Meet Alexandra, played by Tammy Lauren (the casting call must have read “Must be able to convincingly act like you’re having violent mental breakdowns and nervous episodes for half the movie). She works as an appraiser or something for an auctioneer firm. After a mishap at the city’s docks that kills Sam Raimi’s brother, a centuries-old, evil Djinn is released and wreaks havoc in Alexandra’s (or, Alexandraaaa as the Djinn calls her) life. You see, when a dock worker drinks a little too much on the job, he accidentally drops a crate that was containing the imprisoned-in-a-jewel Djinn (that’s where Raimi goes splat). Another dock worker steals the jewel (apparently all dock workers are drunks and thieves according to this film) and pawns it off, and that’s where Alexandra gets involved. She spends the rest of the movie trying to outsmart the Djinn.

One of the big plot points about the movie is that, if the Djinn is able to grant three full wishes to someone, he can unleash hell on Earth or something. Here’s the thing, though. Every “wish” he grants is actually a horrible, twisted nightmare version of what the wisher actually wanted. And most of the time, the results don’t even make sense. For instance, a pretty department store girl wishes that she could stay young and beautiful forever after the Djinn buys a suit. And he turns her into a mannequin. 
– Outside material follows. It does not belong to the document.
{"agree": 7, "disagree": 0, "too_close_to_tell": 1}, "on_each_pair's_order": {"agree": 26, "disagree": 0, "too_close_to_tell": 2}, "mean_difference": 0.0175, "mean_absolute_difference_as_percent_of_the_mean_size": 4.8, "mean_absolute_difference_in_changes_between_members_as_percent_of_their_mean_size": 4.8}}}, {"quantity": "the Zn 2p shift of a metal with a share of the trapped electrons at charge 0, with the hole, in eV", "methods_and_checks": ["Plane-wave PAW DFT in VASP 6.6.1, with the potentials In_d, Ga_d_GW, Zn, O and H, at 450 eV, in a periodic amorphous cell of about 72 metal atoms, made self-consistent at the one k-point (¼, ¼, ¼). Each run begins with a rough one in PBEsol, which in a charged cell gives a BRMIX warning, as it starts from neutral atoms. Every run is a single point at a structure that r²SCAN relaxed in our DFT code, in a cell that a learned potential had quenched. A defect's structure is a minimum from a search about one site. It needn't be the lowest there, nor its charge the stable one. The cell has one defect for about 100 O, and a uniform background cancels any charge. Its O are matched to the perfect film's by the least movement, which also names any vacant site, and a distance from the defect is from the nearest of that site and its H. r²SCAN and LAK are meta-GGAs, and HSE06 is a screened hybrid. A shift is a core electron's binding energy, as XPS sees it, less its element's mean in the perfect cell. An initial-state shift has no hole, and is that of the depth of r²SCAN's 1s level, for the metals too. A shift with the hole comes from the cost in total energy of taking an electron from one atom's O 1s, In 3d, Ga 2p or Zn 2p shell and out of the cell, while the valence electrons relax, without spin, and the atoms and the other core electrons are held. That cost less the 1s level's depth is set against its mean over eight O, or two atoms of that metal, drawn at random from the perfect cell, and the difference is added to the initial-state shift. A defect's cell is aligned with the perfect one on the levels of the half of the atoms that lie furthest from the defect. The atoms described are any hydroxyl's O, the nearest metal to any H on metal and, where electrons are trapped, the nearby metal or pair of metals whose spheres gain most s electrons in r²SCAN. Beside an H, those must also match the metals that hold the electrons in our DFT code. In a few per cent of traps, the second metal so chosen holds little of them. If that leaves no O or no metal, the most changed one is added, which is that within 4 Å whose 1s level the defect moves most, up or down. In, Ga and Zn count as bonded to O within 2.65, 2.35 and 2.5 Å, and to H within 2.45, 2.2 and 2.25, and H to O within 1.3. An initial-state shift can have the wrong sign beside a defect: in our first 450 or so defects, r²SCAN's hole added 0.4 to 1.0 eV at a hydroxyl, and took 0.3 to 1.0 eV from a metal with trapped electrons, 0.2 ± 0.1 from a hydride's metal and 0.1 ± 0.2 from an O beside a vacancy. Beside a charged defect that was alone, with no free carriers, the shifts would be roughly 0.2 eV higher for each positive charge and lower for each negative one, which can be 100% of them, and that isn't added. The few drawn atoms leave the zero of the shifts with a hole unsure by about 0.04 eV, or 8% of a shift of 0.5 eV. In five defects' cells, a cutoff of 600 eV or four k-points moved r²SCAN's shifts by at most 0.01 eV, or 2% of their mean size. Between gases, such shifts were within about 5% of those of PySCF with all electrons, though each metal had only two or three gases. No larger cell was tried, and no second code has repeated a film. Against hydroxyls' measured O 1s shifts in eight crystalline hydroxides and oxyhydroxides, r²SCAN's were 13% (0.15 eV) off on average, mostly too small, which passes our bar of 25%. LAK's were 11% off, and HSE06's 12%. In amorphous InGaZnO₄, ZnGa₂O₄ and ZnAl₂O₄, seven separations of O 1s from a metal's line, less the same in that metal's own oxide, were 78% (0.19 eV) off in r²SCAN, which misses that bar, though the sources themselves scatter by about 0.3 eV. The shifts of metal–metal bonds in GaSe and InSe had the right sign and were 33% too small, but are too few for a test. No shift at a vacancy or a hydride was checked."], "members": [{"member": "cell 2, site 167, Zn 64 (2 O)", "r²SCAN": 0.04, "LAK": -0.02, "HSE06": 0.03}, {"member": "cell 2, site 85, Zn 60 (3 O)", "r²SCAN": -0.07, "LAK": -0.18, "HSE06": -0.12}, {"member": "cell 4, site 130, Zn 70 (3 O)", "r²SCAN": -0.11, "LAK": -0.16, "HSE06": -0.17}, {"member": "cell 5, site 78, Zn 61 (3 O)", "r²SCAN": -0.1, "LAK": -0.21, "HSE06": -0.14}], "agreement": {"margin": 0.05, "all methods": {"on_each_member's_sign": {"agree": 3, "disagree": 0, "too_close_to_tell": 1}, "on_each_pair's_order": {"agree": 3, "disagree": 0, "too_close_to_tell": 3}}, "LAK against r²SCAN": {"on_each_member's_sign": {"agree": 3, "disagree": 0, "too_close_to_tell": 1}, "on_each_pair's_order": {"agree": 3, "disagree": 0, "too_close_to_tell": 3}, "mean_difference": -0.0825, "mean_absolute_difference_as_percent_of_the_mean_size": 103.1, "mean_absolute_difference_in_changes_between_members_as_percent_of_their_mean_size": 47.9}, "HSE06 against r²SCAN": {"on_each_member's_sign": {"agree": 3, "disagree": 0, "too_close_to_tell": 1}, "on_each_pair's_order": {"agree": 3, "disagree": 0, "too_close_to_tell": 3}, "mean_difference": -0.04, "mean_absolute_difference_as_percent_of_the_mean_size": 50.0, "mean_absolute_difference_in_changes_between_members_as_percent_of_their_mean_size": 33.3}}}]}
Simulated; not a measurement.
{"film": "amorphous In–Ga–Zn oxide (In:Ga:Zn = 1:1:4)", "defect": "an oxygen vacancy", "method": "Plane-wave PAW DFT in VASP 6.6.1, with the potentials In_d, Ga_d_GW, Zn, O and H, at 450 eV, in a periodic amorphous cell of about 72 metal atoms, made self-consistent at the one k-point (¼, ¼, ¼). Each run begins with a rough one in PBEsol, which in a charged cell gives a BRMIX warning, as it starts from neutral atoms. Every run is a single point at a structure that r²SCAN relaxed in our DFT code, in a cell that a learned potential had quenched. A defect's structure is a minimum from a search about one site. It needn't be the lowest there, nor its charge the stable one. The cell has one defect for about 100 O, and a uniform background cancels any charge. Its O are matched to the perfect film's by the least movement, which also names any vacant site, and a distance from the defect is from the nearest of that site and its H. r²SCAN and LAK are meta-GGAs, and HSE06 is a screened hybrid. A hyperfine coupling, as ESR or ENDOR sees it, is between the cell's one unpaired electron and a nucleus, with the atoms at rest, scalar relativity and no spin–orbit coupling. It has an isotropic (Fermi contact) part and a dipolar one, and its principal values include both. The core's polarisation is included for O, and left out for the metals. The nuclear g-factors are 5.586 for ¹H, −0.758 for ¹⁷O, 1.231 for ¹¹⁵In, 1.344 for ⁶⁹Ga and 0.350 for ⁶⁷Zn, from PySCF's table. An atom's spin is that within its own sphere, so the atoms' spins add up to less than one, and H's small sphere holds only about 37% of a neutral H atom's. The spread is the share of the atoms over which the spin lies, by the participation ratio of their spins' sizes. The pattern's standard deviation is that in field of all the ESR lines together, resolved splittings included, from the couplings of all the cell's In, Ga and H, taken as those isotopes, over all directions, at a g of 2 and in a much greater field. It isn't one line's width, and where one nucleus gives most of it, ESR would see separate lines. In, Ga and Zn count as bonded to O within 2.65, 2.35 and 2.5 Å, and to H within 2.45, 2.2 and 2.25, and H to O within 1.3.", "film's_making": "The film is modelled by 6 cubic, periodic and stoichiometric cells of 156 atoms, with no surface and no hydrogen of their own. A learned potential cooled each from a melt, at 10 K/ps from 1,900 to 700 K, at no pressure. 2 more of this film's cells were dropped for beginning to crystallise. r²SCAN relaxed the cells to zero pressure, though a cube keeps a shear stress of about 1 GPa, and aged them: it put a vacancy (neutral, and +2) or a proton at each O, or a hydride beside each metal atom, relaxed, undid that and relaxed again, and kept any form that was over 0.04 eV lower with no O–O or metal–metal bond. A wider search can still find lower ones. A sputtered or ALD film isn't made so, and its structure may differ.", "known_errors": "Such a form is almost never the stable one, and many sites have none. Of our first 600, 99% lay over the mean of the two neighbouring charges in HSE06, and a neutral H atom by 1.7 to 3.0 eV. In eight small radicals in r²SCAN, each element's largest principal values were on average within 3% of those of PySCF with all electrons. In another, whose spin lies in a p orbital of O, r²SCAN's isotropic part there was 50% too large, and HSE06's 4%. At a Zn with spin in its d shell, the core's term that is left out can exceed the isotropic coupling. In six defects' cells in r²SCAN, four k-points moved the largest isotropic coupling by at most 3%, though in three the gap closed, so a larger cell, which wasn't tried, might not hold the electron so. LAK's and HSE06's values are at r²SCAN's structure, and would differ at their own. No second code has repeated a film.", "lab_check": "Against the largest principal values at ten nuclei, of interstitial Zn in ZnSe, H in CaF₂, muonium in MgO and the radicals ZnH, GaO and InO, HSE06's median miss was 5%, with eight within 30%, which passes our bars of 15% and three quarters. r²SCAN's was 5%, and LAK's 6%. But the only Ga and In among them, in GaO and InO, were 46 and 68% too small in HSE06, 30 and 44% in r²SCAN, and 10 and 12% in LAK. We found no measured coupling of a vacancy, or in a film.", "series": "Hyperfine couplings: oxygen vacancies in amorphous In–Ga–Zn oxide (In:Ga:Zn = 1:1:4)", "cell": {"name": "cell 1, site 83", "atoms_with_no_defect": "In12 Ga12 Zn48 O84", "side_Å": 12.49, "film's_density_g/cm³": 5.7}, "charge": "+1", "metals_about_the_vacant_site_in_the_perfect_film": "Ga2Zn", "atoms_within_4_Å_of_the_defect_or_described_below,_by_their_numbers_in_this_cell,_xyz_in_Å": "the vacant site: 0.00 0.00 0.00; Ga 17: 1.06 0.62 -1.06; Zn 40: -1.03 -1.41 -0.39; Ga 21: -0.03 0.78 1.83; O 124: -1.37 -0.45 1.42; O 83: 1.33 1.48 0.64; O 127: 0.29 1.97 -2.01; O 129: -2.75 -0.21 -0.88; O 78: 2.46 -0.37 -1.65; O 131: 0.57 -2.73 1.12; O 88: -0.41 -2.28 -2.06; O 93: 0.98 -0.21 3.00; Ga 18: 1.67 -1.76 2.22; Ga 23: -2.96 1.60 -0.65; O 153: 3.05 -0.97 1.25; O 110: -0.96 2.10 2.65; Zn 26: 1.50 -1.85 -2.63; Zn 32: 3.23 0.91 1.38; O 98: -2.51 -2.81 0.09; Zn 53: -0.76 1.14 -3.51; Zn 65: -3.46 -1.26 0.88; O 114: 0.59 -0.28 -3.78; Zn 68: -1.84 -0.94 3.34; O 116: -2.22 3.30 -0.21; In 0: 1.35 3.71 -2.37; Zn 71: 1.96 3.34 1.00", "about_this_form": ["In r²SCAN this form's highest filled level lies over the conduction edge or within 0.6 eV of it, so in a larger cell the band may take its electrons."], "electrons": "one more than O²⁻, OH⁻, H⁻ and H₂ need", "energy_over_the_mean_of_the_two_neighbouring_charges'_forms_in_HSE06_in_dft,_which_is_positive_if_this_form_is_never_the_stable_one_eV": 0.92, "spin's_spread": {"r²SCAN": 0.072, "LAK": 0.063, "HSE06": 0.051}, "atom_with_the_most_spin_in_its_sphere": {"r²SCAN": "Ga 17", "LAK": "Ga 17", "HSE06": "Ga 17"}, "nuclei,_which_are_any_H_and_the_atoms_with_the_most_spin_or_contact_density": [{"nucleus": "⁶⁹Ga of atom 17", "neighbours": "O at 1.81, 1.82 and 1.93 Å; nearest metal Zn at 2.96 Å", "from_the_defect_Å": 1.62, "in_the_perfect_film": "O at 1.82, 1.85, 1.85 and 1.86 Å; nearest metal Zn at 3.11 Å", "moved_from_there_Å": 0.29, "spin_in_s,_p_and_d": {"r²SCAN": "0.069 0.077 0.013", "LAK": "0.075 0.082 0.013", "HSE06": "0.078 0.086 0.016"}, "isotropic_coupling_MHz": {"r²SCAN": 1338, "LAK": 1452, "HSE06": 1486}, "principal_values_MHz": {"r²SCAN": [1284, 1287, 1444], "LAK": [1389, 1393, 1573], "HSE06": [1425, 1428, 1604]}}, {"nucleus": "¹⁷O of atom 78", "neighbours_(and_how_many_O_each_metal_has)": "Ga at 1.81 Å (3 O), Zn at 2.02 Å (5 O), In at 2.14 Å (5 O)", "from_the_defect_Å": 2.98, "in_the_perfect_film": "Ga at 1.82 Å (4 O), Zn at 1.97 Å (5 O), In at 2.14 Å (5 O)", "moved_from_there_Å": 0.18, "spin_in_s,_p_and_d": {"r²SCAN": "0.004 0.057 0.000", "LAK": "0.004 0.062 0.000", "HSE06": "0.004 0.062 0.000"}, "isotropic_coupling_MHz": {"r²SCAN": -32.4, "LAK": -36.2, "HSE06": -34.0}, "principal_values_MHz": {"r²SCAN": [-20.9, -21.0, -55.2], "LAK": [-24.6, -24.8, -59.3], "HSE06": [-21.2, -21.5, -59.4]}}, {"nucleus": "⁶⁷Zn of atom 40", "neighbours": "O at 1.98, 2.08, 2.09 and 2.16 Å; nearest metal Zn at 2.75 Å", "from_the_defect_Å": 1.79, "in_the_perfect_film": "O at 1.92, 1.93, 2.01 and 2.08 Å; nearest metal Zn at 2.88 Å", "moved_from_there_Å": 0.31, "spin_in_s,_p_and_d": {"r²SCAN": "0.019 0.017 0.015", "LAK": "0.019 0.017 0.016", "HSE06": "0.023 0.019 0.015"}, "isotropic_coupling_MHz": {"r²SCAN": 86, "LAK": 82, "HSE06": 99}, "principal_values_MHz": {"r²SCAN": [79, 84, 94], "LAK": [74, 79, 91], "HSE06": [92, 96, 108]}}, {"nucleus": "¹⁷O of atom 83", "neighbours_(and_how_many_O_each_metal_has)": "Ga at 1.93 Å (3 O), Ga at 1.93 Å (4 O), Zn at 2.00 Å (5 O), Zn at 2.12 Å (4 O)", "from_the_defect_Å": 2.09, "in_the_perfect_film": "Ga at 1.85 Å (4 O), Zn at 1.94 Å (5 O), Zn at 2.00 Å (4 O), Zn at 2.07 Å (4 O)", "moved_from_there_Å": 1.27, "spin_in_s,_p_and_d": {"r²SCAN": "0.007 0.030 0.000", "LAK": "0.008 0.034 0.000", "HSE06": "0.009 0.030 0.000"}, "isotropic_coupling_MHz": {"r²SCAN": -69.7, "LAK": -71.6, "HSE06": -79.3}, "principal_values_MHz": {"r²SCAN": [-63.4, -63.5, -82.2], "LAK": [-65.1, -65.2, -84.6], "HSE06": [-72.5, -72.7, -92.6]}}, {"nucleus": "¹¹⁵In of atom 0", "neighbours": "O at 2.07, 2.10, 2.10, 2.24 and 2.33 Å; nearest metal Zn at 3.06 Å", "from_the_defect_Å": 4.61, "in_the_perfect_film": "O at 2.06, 2.08, 2.10, 2.22 and 2.38 Å; nearest metal Zn at 3.07 Å", "moved_from_there_Å": 0.09, "spin_in_s,_p_and_d": {"r²SCAN": "0.011 0.004 0.000", "LAK": "0.010 0.005 0.000", "HSE06": "0.012 0.005 0.000"}, "isotropic_coupling_MHz": {"r²SCAN": 354, "LAK": 297, "HSE06": 325}, "principal_values_MHz": {"r²SCAN": [349, 349, 363], "LAK": [292, 293, 308], "HSE06": [320, 320, 336]}}, {"nucleus": "⁶⁷Zn of atom 71", "neighbours": "O at 1.90, 2.00, 2.01, 2.10 and 2.49 Å; nearest metal Zn at 2.77 Å", "from_the_defect_Å": 4.0, "in_the_perfect_film": "O at 1.89, 1.94, 2.03, 2.11 and 2.36 Å; nearest metal Ga at 2.90 Å", "moved_from_there_Å": 0.31, "spin_in_s,_p_and_d": {"r²SCAN": "0.005 0.003 0.000", "LAK": "0.005 0.003 0.000", "HSE06": "0.005 0.004 0.000"}, "isotropic_coupling_MHz": {"r²SCAN": 23.5, "LAK": 22.0, "HSE06": 23.3}, "principal_values_MHz": {"r²SCAN": [22.7, 22.9, 24.8], "LAK": [21.3, 21.4, 23.4], "HSE06": [22.6, 22.7, 24.7]}}], "ESR_pattern's_standard_deviation_mT": {"whole": {"r²SCAN": 66.3, "LAK": 66.4, "HSE06": 68.8}, "without_the_nucleus_that_adds_most": {"r²SCAN": 39.2, "LAK": 32.2, "HSE06": 34.7}}, "run_times": ["r²SCAN single point with spin, and hyperfine couplings, in VASP (155 atoms): 2,176 s on 16 vCPUs (AMD EPYC).", "LAK single point with spin, and hyperfine couplings, in VASP (155 atoms): 1,541 s on 16 vCPUs (AMD EPYC).", "HSE06 single point with spin, and hyperfine couplings, in VASP (155 atoms): 3,294 s on 32 vCPUs (Intel Xeon)."]}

I get that he’s evil and he just wants to cause suffering, but there’s not a whole lot of logic behind the wishes he grants, and he does that sort of thing throughout the whole movie. You wish for the Djinn to die, he puts a bullet through his own head but it heals right up. You wish to know what he is and you just get stuck in his crystal world with him for a while (that one in particular makes no sense), you wish to escape from your shitty job and you get locked in a straightjacket in the famous Houdini water case escape trick.

And that’s why the ending makes absolutely no sense. It’s obvious the whole film is leading up to Alexandra outsmarting the Djinn with her final wish, so when she finally unleashes it at the film’s climax, it’s a complete let-down. I was wondering what she could possibly think of, what wish she could make that would win the day, considering that the Djinn seems to just do whatever he wants when someone makes a wish. So Alexandra wishes (spoiler alert) that the dock worker hadn’t been drinking that morning. Seriously. That’s it.

The film's got some good technical effects and some very bad computer effects, and features appearances from Robert Englund (Freddy Krueger), Kane Hodder (played Jason Voorhees a bunch of times), and Tony Todd (Candyman).